The perception, thought, or feeling of being a self depends, at least to a high degree, on the continuity of memory; that is, one's conscious knowledge of the significant life experiences that occurred in the past and were local to this organism.

Some people report that, after all their memory for a given period in time is erased from conscious recall—as during a traumatic event—there is the impression or feeling that they did not exist at all during that time.

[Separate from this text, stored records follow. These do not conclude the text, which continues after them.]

Relaxed surfaces of Mg2GaSbN4 (Pmn21)

Miller indices refer to the conventional cell with roughly a = 6.6 Å, b = 5.9 Å, c = 5.4 Å. A slab's termination, or an adsorbate's site, needn't be the most stable one. Unless it was free, the lattice is the bulk crystal's, which may come from another functional.

A (210) slab (8 Ga, 16 Mg, 32 N and 8 Sb atoms), relaxed in r2SCAN:
64
Lattice="5.3396 0 0 0 13.4464 0 0 0 23.9258" pbc="T T F"
N 2.059 1.546 7.224
Sb 0.026 4.954 7.227
N 1.942 11.707 7.214
Mg 0.079 1.595 7.307
Mg 0.046 8.324 7.341
N 2.016 8.262 7.379
N 1.958 5.013 7.458
Ga 0.144 11.689 7.569
N 4.653 13.302 8.031
Mg 2.676 3.223 8.109
N 4.599 6.591 8.069
Ga 2.644 6.692 8.112
Mg 2.661 10.009 8.079
Sb 2.639 13.354 8.052
N 4.751 3.305 8.21
N 4.743 10.066 8.212
Mg 0.013 6.666 10.045
N 2.11 13.335 10.033
Ga 0.051 3.344 10.089
N 1.987 3.364 10.09
N 2.103 6.615 10.063
Sb 0.045 10.063 10.144
N 2.03 10.131 10.12
Mg 0.005 13.422 10.067
Mg 2.677 1.637 10.982
N 4.779 1.725 11.01
N 4.704 4.937 10.965
Sb 2.709 4.969 10.991
Mg 2.671 8.369 10.988
N 4.772 8.398 11.048
Ga 2.698 11.748 10.975
N 4.654 11.702 10.979
Sb 0.039 1.754 12.934
N 2.109 4.998 12.916
Mg 0.007 5.086 12.944
N 1.984 8.468 12.947
Mg 0.001 11.8 12.937
N 2.102 11.771 12.878
N 2.034 1.786 12.96
Ga 0.028 8.422 12.951
Ga 2.721 3.379 13.837
N 4.656 3.359 13.835
N 4.7 10.038 13.806
Sb 2.715 10.107 13.782
Mg 2.683 0.058 13.881
N 4.772 0.108 13.863
Mg 2.675 6.748 13.859
N 4.78 6.835 13.893
N 2.082 3.418 15.716
N 2.073 10.103 15.714
Ga 5.313 0.031 15.814
Mg 0.006 3.5 15.817
Mg 5.331 10.16 15.846
N 1.929 0.132 15.857
Sb 5.308 6.816 15.873
N 1.983 6.868 15.895
Ga 2.814 8.481 16.357
N 4.628 1.71 16.467
N 4.686 11.907 16.547
Mg 2.749 5.128 16.619
Mg 2.716 11.846 16.585
Sb 2.696 1.769 16.699
N 4.729 5.177 16.702
N 4.612 8.462 16.712

A (001) slab (4 Ga, 8 Mg, 16 N and 4 Sb atoms), relaxed in r2SCAN with the first 16 atoms held:
32
Lattice="5.8716 0 0 0 6.55 0 0 0 23.0518" pbc="T T F"
N 3.854 0 9.83
N 3.816 3.275 9.876
N 1.032 1.649 9.955
N 1.032 4.901 9.955
Mg 4.898 1.636 10.523
Mg 4.898 4.914 10.523
Sb 2.009 0 10.552
Ga 1.983 3.275 10.55
N 2.056 0 12.546
N 2.017 3.275 12.5
N 4.84 1.626 12.625
N 4.84 4.924 12.625
Ga 3.889 0 13.22
Mg 0.974 1.639 13.193
Sb 3.863 3.275 13.222
Mg 0.974 4.911 13.193
N 2.005 3.275 7.25
N 4.857 1.622 7.45
N 4.857 4.928 7.45
N 2.074 0 7.587
Mg 0.958 1.654 7.744
Mg 0.958 4.896 7.744
Ga 3.922 0 7.8
Sb 3.85 3.275 7.822
N 3.804 0 15.234
N 3.799 3.275 15.312
N 1.036 1.626 15.382
N 1.036 4.924 15.382
Mg 4.906 1.613 15.542
Mg 4.906 4.937 15.542
Ga 1.916 3.275 15.554
Sb 2.044 0 16.244

A (310) slab (10 Ga, 20 Mg, 40 N and 10 Sb atoms), relaxed in r2SCAN with the first 32 atoms held:
80
Lattice="5.3396 0 0 0 18.7932 0 0 0 24.7122" pbc="T T F"
Ga 2.693 3.645 10.399
N 4.643 3.613 10.387
Ga 0.023 14.007 10.758
N 1.973 14.039 10.77
Mg 2.666 0.341 10.919
N 4.768 0.392 10.949
N 2.098 10.607 11.253
Mg 5.336 10.664 11.264
N 4.689 15.725 11.397
Sb 2.695 15.769 11.413
Sb 0.025 7.386 11.79
N 2.019 7.43 11.806
Mg 2.666 12.491 11.939
N 4.768 12.548 11.95
N 2.098 3.97 12.254
Mg 5.336 4.021 12.284
Ga 2.693 9.148 12.445
N 4.643 9.116 12.433
Ga 0.023 0.717 12.804
N 1.973 0.749 12.816
Mg 2.666 5.845 12.966
N 4.768 5.896 12.995
N 2.098 16.11 13.299
Mg 5.336 16.168 13.31
N 4.689 2.435 13.443
Sb 2.695 2.479 13.459
Sb 0.025 12.89 13.836
N 2.019 12.934 13.853
Mg 2.666 17.994 13.985
N 4.768 18.052 13.997
N 2.098 9.473 14.301
Mg 5.336 9.524 14.33
N 2.012 18.484 7.276
Mg 0.033 18.581 7.259
Sb 0.023 15.197 7.711
Mg 2.733 1.428 7.905
N 4.731 1.564 7.887
N 1.953 15.285 7.911
N 2.052 11.802 8.229
Mg 0.071 11.867 8.293
N 4.592 16.945 8.252
Ga 2.632 17.059 8.291
N 1.949 8.55 8.704
Mg 2.661 13.608 8.836
N 4.739 13.696 8.906
Ga 0.144 8.587 9.017
Mg 0.059 5.165 9.345
N 4.651 10.249 9.27
Sb 2.635 10.306 9.295
N 2.045 5.113 9.423
Sb 0.016 1.882 9.705
N 2.016 1.936 9.749
Mg 2.664 6.974 9.798
N 4.751 7.068 9.882
N 2.093 17.255 10.23
Mg 5.331 17.329 10.227
Ga 2.69 14.647 14.519
N 4.639 14.598 14.499
Ga 5.307 6.126 14.922
N 1.929 6.238 14.944
N 4.755 11.373 15.007
Mg 2.669 11.337 15.065
N 4.645 7.903 15.343
N 2.058 2.764 15.37
Mg 5.313 2.839 15.451
Sb 2.711 7.981 15.486
Mg 2.709 4.622 15.935
N 4.682 4.686 15.884
Sb 5.286 18.317 15.956
N 1.962 18.377 15.986
Ga 2.793 1.242 16.237
N 2.056 14.911 16.366
Mg 5.305 15.02 16.468
N 4.597 1.28 16.553
Ga 0.108 11.91 16.714
N 1.916 11.696 16.939
Mg 2.712 16.753 16.965
N 4.695 16.83 17.03
N 4.569 13.34 17.451
Sb 2.617 13.431 17.69

A (013) slab (12 Ga, 24 Mg, 48 N and 12 Sb atoms), relaxed in r2SCAN with the first 36 atoms held:
96
Lattice="6.55 0 0 0 18.4063 0 0 0 24.54" pbc="T T F"
N 1.649 6.015 10.605
N 4.901 6.015 10.605
Mg 1.636 8.099 10.567
Mg 4.914 8.099 10.567
N 1.626 14.383 10.858
N 4.924 14.383 10.858
Sb 3.275 15.492 11.146
Ga 0 15.466 11.152
N 0 3.277 11.304
N 3.275 3.327 11.337
Sb 0 5.253 11.46
Ga 3.275 5.277 11.45
N 3.275 11.429 11.623
N 0 11.406 11.678
Mg 1.639 12.629 11.983
Mg 4.911 12.629 11.983
N 1.649 0.396 12.308
N 4.901 0.396 12.308
Mg 1.636 2.48 12.27
Mg 4.914 2.48 12.27
N 1.626 8.764 12.562
N 4.924 8.764 12.562
Sb 3.275 9.872 12.849
Ga 0 9.847 12.855
N 0 16.065 13.007
N 3.275 16.115 13.04
Sb 0 18.04 13.163
Ga 3.275 18.065 13.154
N 3.275 5.81 13.326
N 0 5.787 13.381
Mg 1.639 7.01 13.687
Mg 4.911 7.01 13.687
N 1.649 13.183 14.012
N 4.901 13.183 14.012
Mg 1.636 15.267 13.973
Mg 4.914 15.267 13.973
Mg 1.459 0.862 7.366
N 1.622 17.356 7.352
N 1.641 7.298 7.486
N 4.912 7.3 7.483
N 4.895 17.482 7.48
Sb 3.276 8.345 7.806
Ga 0.002 8.026 7.994
N 6.537 14.552 7.984
Sb 6.535 16.488 8.074
Ga 3.258 16.632 8.075
N 3.276 4.268 8.16
N 3.269 14.777 8.342
Mg 4.869 5.428 8.432
N 0.006 4.385 8.51
Mg 1.69 5.429 8.45
Mg 1.623 13.675 8.759
Mg 4.912 13.679 8.783
N 1.663 11.645 8.953
N 4.883 11.645 8.953
N 1.629 1.67 9.163
N 4.957 1.659 9.314
Sb 3.317 2.781 9.378
Ga 6.538 2.759 9.417
N 0 8.921 9.645
N 3.275 8.98 9.691
Ga 3.273 10.949 9.723
Sb 6.548 10.927 9.711
N 3.261 17.126 10.044
N 0.011 17.04 10.054
Mg 4.93 18.245 10.155
Mg 1.615 18.271 10.239
N 1.591 3.125 14.271
N 4.915 3.169 14.551
Ga 0.066 4.331 14.608
Sb 3.19 4.271 14.57
N 0.006 10.452 14.738
N 3.283 10.488 14.756
Sb 0 12.448 14.897
Ga 3.275 12.461 14.921
Mg 4.867 1.224 15.004
N 3.237 0.139 15.084
Mg 1.641 1.31 15.116
N 6.546 0.144 15.155
Mg 1.646 9.607 15.486
Mg 4.92 9.607 15.496
N 1.662 7.605 15.769
N 4.96 7.611 15.799
Ga 6.546 16.803 15.974
N 1.649 15.95 16.061
N 4.887 15.959 16.055
Ga 3.309 6.808 16.205
N 0.102 4.916 16.409
N 3.28 4.945 16.431
Sb 3.264 17.149 16.584
N 3.272 12.962 16.726
Mg 4.98 4.067 16.777
N 6.545 12.995 16.766
Sb 0.074 6.839 16.921
Mg 1.659 14.024 16.87
Mg 4.883 14.029 16.863

A (101) slab (6 Ga, 12 Mg, 24 N and 6 Sb atoms), relaxed in r2SCAN with the first 18 atoms held:
48
Lattice="5.8716 0 0 0 8.4507 0 0 0 26.736" pbc="T T F"
Ga 1.983 2.524 11.299
Ga 3.889 6.749 11.299
N 1.032 4.16 11.865
N 4.84 8.385 11.865
Mg 4.898 3.811 12.314
Mg 0.974 8.037 12.314
N 2.017 1.292 12.81
N 3.854 5.517 12.81
Sb 3.863 0.835 13.37
Sb 2.009 5.061 13.37
N 4.84 2.491 13.949
N 1.032 6.716 13.949
Mg 0.974 2.121 14.38
Mg 4.898 6.347 14.38
N 2.056 3.801 14.915
N 3.816 8.026 14.915
Ga 3.889 3.375 15.437
Ga 1.983 7.6 15.437
Ga 4.97 1.292 7.677
N 4.971 3.143 7.742
N 0.459 8.341 7.656
Mg 1.014 3.172 8.304
Mg 4.871 7.063 8.284
N 3.73 0.26 8.628
N 2.142 4.713 8.622
Sb 1.822 0.078 9.131
Sb 3.887 4.109 9.179
N 1 1.751 9.845
N 4.903 5.762 9.806
Mg 1.071 5.466 10.216
Mg 4.864 1.247 10.348
N 2.021 7.236 10.678
N 3.823 2.911 10.791
N 1.05 0.785 15.939
N 4.83 4.979 15.972
Mg 0.971 4.783 16.369
Mg 4.922 0.432 16.476
N 3.854 2.165 16.97
N 2.079 6.4 17.05
Sb 2.024 1.555 17.537
Sb 3.991 6.005 17.514
N 0.989 3.385 17.946
N 5.042 7.511 17.953
Mg 4.948 3.033 18.438
Mg 1.039 7.484 18.535
Ga 2.253 4.078 18.987
N 3.908 4.683 19.121
N 1.84 0.712 19.227

A (013) slab (12 Ga, 24 Mg, 48 N and 12 Sb atoms), relaxed in r2SCAN with the first 38 atoms held:
96
Lattice="6.55 0 0 0 18.4063 0 0 0 24.2532" pbc="T T F"
Mg 1.639 18.248 10.28
Mg 4.911 18.248 10.28
N 1.649 6.015 10.605
N 4.901 6.015 10.605
Mg 1.636 8.099 10.567
Mg 4.914 8.099 10.567
N 1.626 14.383 10.858
N 4.924 14.383 10.858
Sb 3.275 15.492 11.146
Ga 0 15.466 11.152
N 0 3.277 11.304
N 3.275 3.327 11.337
Sb 0 5.253 11.46
Ga 3.275 5.277 11.45
N 3.275 11.429 11.623
N 0 11.406 11.678
Mg 1.639 12.629 11.983
Mg 4.911 12.629 11.983
N 1.649 0.396 12.308
N 4.901 0.396 12.308
Mg 1.636 2.48 12.27
Mg 4.914 2.48 12.27
N 1.626 8.764 12.562
N 4.924 8.764 12.562
Sb 3.275 9.872 12.849
Ga 0 9.847 12.855
N 0 16.065 13.007
N 3.275 16.115 13.04
Sb 0 18.04 13.163
Ga 3.275 18.065 13.154
N 3.275 5.81 13.326
N 0 5.787 13.381
Mg 1.639 7.01 13.687
Mg 4.911 7.01 13.687
N 1.649 13.183 14.012
N 4.901 13.183 14.012
Mg 1.636 15.267 13.973
Mg 4.914 15.267 13.973
N 1.641 17.429 7.315
N 4.909 17.429 7.315
Mg 1.586 0.953 7.407
Mg 4.964 0.953 7.407
N 1.626 7.245 7.472
N 4.924 7.245 7.472
Sb 3.275 8.243 7.835
N 0 14.593 7.933
Ga 0 8.009 8.002
Sb 0 16.521 8.042
Ga 3.275 16.63 8.029
N 3.275 4.197 8.099
N 0 4.134 8.162
N 3.275 14.782 8.299
Mg 1.621 5.337 8.386
Mg 4.929 5.337 8.386
Mg 1.617 13.698 8.769
Mg 4.933 13.698 8.769
N 1.662 11.659 8.947
N 4.888 11.659 8.947
N 1.639 1.647 9.241
N 4.911 1.647 9.241
Ga 0 2.784 9.441
Sb 3.275 2.806 9.439
N 0 8.924 9.63
N 3.275 8.98 9.666
Sb 0 10.938 9.709
Ga 3.275 10.969 9.713
N 0 17.054 10.025
N 3.275 17.108 10.002
N 1.625 3.145 14.264
N 4.925 3.145 14.264
Ga 0 4.267 14.59
Sb 3.275 4.255 14.601
N 0 10.452 14.739
N 3.275 10.488 14.757
Sb 0 12.445 14.897
Ga 3.275 12.455 14.914
N 0 0.173 15.138
N 3.275 0.175 15.074
Mg 1.659 1.349 15.144
Mg 4.891 1.349 15.144
Mg 1.637 9.592 15.5
Mg 4.913 9.592 15.5
N 1.627 7.603 15.784
N 4.923 7.603 15.784
N 1.652 15.974 16.039
N 4.898 15.974 16.039
Ga 0 16.838 15.962
Ga 3.275 6.786 16.197
N 0 4.861 16.371
N 3.275 4.938 16.459
Sb 3.275 17.179 16.567
N 3.275 12.985 16.711
N 0 13.009 16.764
Sb 0 6.788 16.911
Mg 1.661 14.066 16.863
Mg 4.889 14.066 16.863

A (013) slab (12 Ga, 24 Mg, 48 N and 12 Sb atoms), relaxed in r2SCAN with the first 38 atoms held:
96
Lattice="6.55 0 0 0 18.4063 0 0 0 24.2532" pbc="T T F"
Mg 1.639 18.248 10.28
Mg 4.911 18.248 10.28
N 1.649 6.015 10.605
N 4.901 6.015 10.605
Mg 1.636 8.099 10.567
Mg 4.914 8.099 10.567
N 1.626 14.383 10.858
N 4.924 14.383 10.858
Sb 3.275 15.492 11.146
Ga 0 15.466 11.152
N 0 3.277 11.304
N 3.275 3.327 11.337
Sb 0 5.253 11.46
Ga 3.275 5.277 11.45
N 3.275 11.429 11.623
N 0 11.406 11.678
Mg 1.639 12.629 11.983
Mg 4.911 12.629 11.983
N 1.649 0.396 12.308
N 4.901 0.396 12.308
Mg 1.636 2.48 12.27
Mg 4.914 2.48 12.27
N 1.626 8.764 12.562
N 4.924 8.764 12.562
Sb 3.275 9.872 12.849
Ga 0 9.847 12.855
N 0 16.065 13.007
N 3.275 16.115 13.04
Sb 0 18.04 13.163
Ga 3.275 18.065 13.154
N 3.275 5.81 13.326
N 0 5.787 13.381
Mg 1.639 7.01 13.687
Mg 4.911 7.01 13.687
N 1.649 13.183 14.012
N 4.901 13.183 14.012
Mg 1.636 15.267 13.973
Mg 4.914 15.267 13.973
N 1.644 17.375 7.29
N 4.906 17.375 7.29
Mg 1.616 0.887 7.411
Mg 4.934 0.887 7.411
N 1.637 7.275 7.481
N 4.913 7.275 7.481
Sb 3.275 8.315 7.811
Ga 0 8.013 7.997
N 0 14.569 7.968
Sb 0 16.494 8.041
Ga 3.275 16.589 8.029
N 3.275 4.216 8.092
N 3.275 14.749 8.295
N 0 4.285 8.353
Mg 1.661 5.386 8.406
Mg 4.889 5.386 8.406
Mg 1.625 13.684 8.771
Mg 4.925 13.684 8.771
N 1.662 11.649 8.952
N 4.888 11.649 8.952
N 1.635 1.651 9.214
N 4.915 1.651 9.214
Ga 0 2.787 9.44
Sb 3.275 2.825 9.422
N 0 8.919 9.637
N 3.275 8.981 9.68
Sb 0 10.927 9.712
Ga 3.275 10.954 9.72
N 0 17.053 10.018
N 3.275 17.106 9.993
N 1.625 3.145 14.262
N 4.925 3.145 14.262
Ga 0 4.265 14.591
Sb 3.275 4.255 14.601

Birth as the death of the apparent self

The dependence of self on memory poses a problem for the idea that “someone” reincarnates. Our inability to remember any experiences prior to birth effectively collapses the prior “self” and initializes a new one, a blank slate as far as conscious memory is concerned. Thus, whoever or whatever it is that gets reincarnated, its biographical self (memories of both physical and nonphysical life experience) effectively dies at birth. Birth is the death of whoever you were, or thought you were, before that.

Having inherited the attributes of your overall pattern that have survived physical death and are appropriate (even if maladaptive) for the new incarnation, the new self, or personality, is much like “you” were and feels much the same. It is likely to suffer in similar ways, acting on its inherited unconscious beliefs and strategies. To what extent the new personality inherits its attributes from past-life experience vs. inherited traits from the physical parents, is an open question.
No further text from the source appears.